Bay Area Video Coalition to run Access SF

Samantha McGirr
The Public Press


City officials have chosen Bay Area Video Coalition to assume operations of the public access television stations in San Francisco, Media Alliance reports.

According to BAVC’s Web site, the organization is a nonprofit media arts center with a mission “to inspire social change by enabling the sharing of diverse stories through art, education and technology.” In a narrative addressing its new acquisition, BAVC emphasized the opportunity to explore what it calls “transmedia,” or “the blurring between television and internet and between producer and consumer.” 

Since 1987, the San Francisco Community Television Corporation has managed Access SF, the city’s public access television operation. Through a grant established in 1999, the main source of Access SF’s funding came from taxes the city placed on local cable operators. On June 30, the grant agreement expired, and, due to budget constraints, the city opted not to continue operating Access SF at the same funding level.

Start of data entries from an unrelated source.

crystal & functional & remark & result \\
\hline
reaction cyclo[CH(SiH)CHCHCHCH]* → cyclo[CH(Si)CHCHCHCH]* + H* on Si-terminated TiSi(210) (axes b < c < a) & rev-vdW-DF2 & - & Si-H distance in the transition state (breaking bond) 2.09 Å; magnitude of the transition state's imaginary frequency (rigid slab) 468 cm-1; net Bader charge on the adsorbate in the transition state -0.75 e; zero-point correction to the forward barrier -0.06 eV \\
elementary step Si$_2$H$_6$* + Cl* → SiH$_3$SiH$_2$* + HCl* on C49-phase TiSi$_2$(021) with Si termination (axis order a < c < b) & rev-vdW-DF2 & DFT didn't follow the whole path & Si-H distance in the transition state (breaking bond) 2.20 Å; H-Cl distance in the transition state (forming bond) 1.64 Å; magnitude of the transition state's imaginary frequency (rigid slab) 766 cm-1; net Bader charge on the adsorbate in the transition state -0.50 e; zero-point correction to the forward barrier -0.13 eV \\
the reaction SiHCH3* → SiCH3* + H* on Si-terminated NbSi2(10-12) & rev-vdW-DF2 & - & Si-H distance in the transition state (breaking bond) 1.97 Å; magnitude of the transition state's imaginary frequency (rigid slab) 402 cm-1; net Bader charge on the adsorbate in the transition state -0.31 e; zero-point correction to the forward barrier -0.05 eV \\
the reaction SiH3N(CH3)2* → SiH2N(CH3)2* + H* on Co/Si-terminated CoSi(100) & rev-vdW-DF2 & it probably has a faster way to split & Si-H distance in the transition state (breaking bond) 2.26 Å; magnitude of the transition state's imaginary frequency (rigid slab) 401 cm-1; net Bader charge on the adsorbate in the transition state -0.20 e; zero-point correction to the forward barrier -0.06 eV \\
Calculated properties

In4PbBi3 (I4/mcm), (100) surface by r²SCAN+rVV10 => work function 4.01 eV
GdMgPt (10-10) (P-62m, #189) by r2SCAN => work function 3.06 eV
ThMgAu2 (111) (Fm-3m, #225) by r2SCAN => work function 3.68 eV
TaRuPd2 (I4/mmm), (001) surface by r2SCAN => work function 4.27 eV
CaNi4B (10-11) (P6/mmm, #191), without spin polarization by r2SCAN => work function 3.59 eV
ZrBi2 (100) (Pnnm, #58) by r2SCAN => work function 4.24 eV
Ni3Si4 (10-11) (R-3m, #166), without spin polarization by r2SCAN => work function 4.86 eV
ScC (210) (Pnma, #62) by r2SCAN => work function 3.47 eV
Sc2C (P-3m1), (10-13) surface by r²SCAN+rVV10 => work function 3.06 eV
CeB6 (111) (Pm-3m, #221) by r2SCAN => work function 3.96 eV [measured: work function 2.71 eV (single crystal, (111) face, thermionic emission)]
Ta3Ge2 (P4/mbm), (221) surface by r2SCAN => work function 4.30 eV
Sc4HfN5 (010) (Immm, #71) by PBEsol => work function 2.60 eV
CuTeSe (201) (P2_13, #198) by r²SCAN+rVV10 => work function 5.12 eV
HfAl (210) (Pnma, #62) by r2SCAN => work function 4.23 eV
Rh2HfGa (I4/mmm), (101) surface by r2SCAN => work function 4.58 eV
Ba3TlN (100) (C2/m, #12) by r2SCAN => work function 2.52 eV
Y2Cu2Zn (013) (Immm, #71) by r²SCAN+rVV10 => work function 3.44 eV
Y3HfN4 (201) (Cmmm, #65) by r2SCAN => work function 1.74 eV
CaNi2Al5 (011) (Immm, #71), without spin polarization by r2SCAN => work function 3.57 eV
HfNi2Si3 (114) (I4/mmm, #139), without spin polarization by r2SCAN => work function 4.46 eV
Au7Hg (110) (Fm-3m, #225) by r²SCAN+rVV10 => work function 4.94 eV
FeRh5Al4 (105) (P4/mmm, #123) by r2SCAN => work function 4.87 eV
RhPt3Si8 (111) (Pm-3m, #221) by r2SCAN => work function 4.68 eV
Y6Cu2Ag (Immm), (110) surface by r²SCAN+rVV10 => work function 3.36 eV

Earlier this year, the city initiated a Request for Proposals process to find a local non-profit to manage Access SF at significantly lower funding levels. The San Francisco Community Television Corporation opted not to bid, and the city’s Department of Technology chose BAVC as the recipient of the next public access grant agreement.

The city has, however, extended its current expiring grant agreement with the community television corporation to continue management of public access on a limited basis until Sept. 30.